Nicholas Stern said investments based on the assumption that coal and oil will remain as major sources of power could lead to another financial crisis, The Guardian reported Saturday. Stern, who teaches at the London School of Economics, also sits in the House of Lords as Baron Stern of Brentford.
A report released Friday by Stern and the think tank Carbon Tracker said about two-thirds of the known reserves of fossil fuels will not be used if emissions targets are met.

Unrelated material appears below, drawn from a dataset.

{"formula": "cobalt manganese oxide (CoMn2O6)", "sg": "C2/m", "xc": "r²SCAN+U+rVV10", "B/G ratio": 1.60, "P-wave velocity VP [km/s]": 5.53, "transverse sound velocity [km/s]": 3.23, "average sound speed v_avg [km/s]": 3.58, "Debye temperature θD [K]": 490, "theoretical minimum κL [W/mK]": 1.4}
{"formula": "B10Ca5O30Sn4Ti", "sg": "P-1", "xc": "r2SCAN", "B/G ratio": 2.01, "P-wave velocity VP [km/s]": 7.33, "transverse sound velocity [km/s]": 4.01, "average sound speed v_avg [km/s]": 4.47, "Debye temperature θD [K]": 601, "theoretical minimum κL [W/mK]": 1.7}
{"formula": "ordered MoTe0.5Se1.5", "sg": "P3m1", "xc": "r²SCAN+rVV10", "B/G ratio": 1.42, "P-wave velocity VP [km/s]": 3.63, "transverse sound velocity [km/s]": 2.19, "average sound speed v_avg [km/s]": 2.42, "Debye temperature θD [K]": 258, "theoretical minimum κL [W/mK]": 0.57}
{"formula": "Y2V2O7", "sg": "P-1", "xc": "r²SCAN+U", "B/G ratio": 2.85, "P-wave velocity VP [km/s]": 6.41, "transverse sound velocity [km/s]": 3.14, "average sound speed v_avg [km/s]": 3.52, "Debye temperature θD [K]": 430, "theoretical minimum κL [W/mK]": 1.2}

The targets were negotiated to try to overcome global warming.
Stern said the 200 biggest energy companies spent a collective $674 billion in 2012 searching for new reserves that could remain underground.
He described the risk that overvalued stocks in markets around the world will collapse as "very big indeed" and said regulators are doing little to prevent a burst carbon bubble.
"The financial crisis has shown what happens when risks accumulate unnoticed," Stern said.
Paul Spedding, an oil and gas analyst at HSBC, said investors appear to be assuming they will get an early warning of a shift away from fossil fuels, but he warned changes are often sudden.
"The scale of 'listed' unburnable carbon revealed in this report is astonishing," he said. "This report makes it clear that 'business as usual' is not a viable option for the fossil fuel industry in the long term."
Stern and James Leaton of Carbon Tracker said the Chinese government has said its coal use will peak in the next five years, suggesting Australia and the United States are overly optimistic about long-term sales of coal to China.
"I don't know why the market does not believe China," Leaton said. "When it says it is going to do something, it usually does."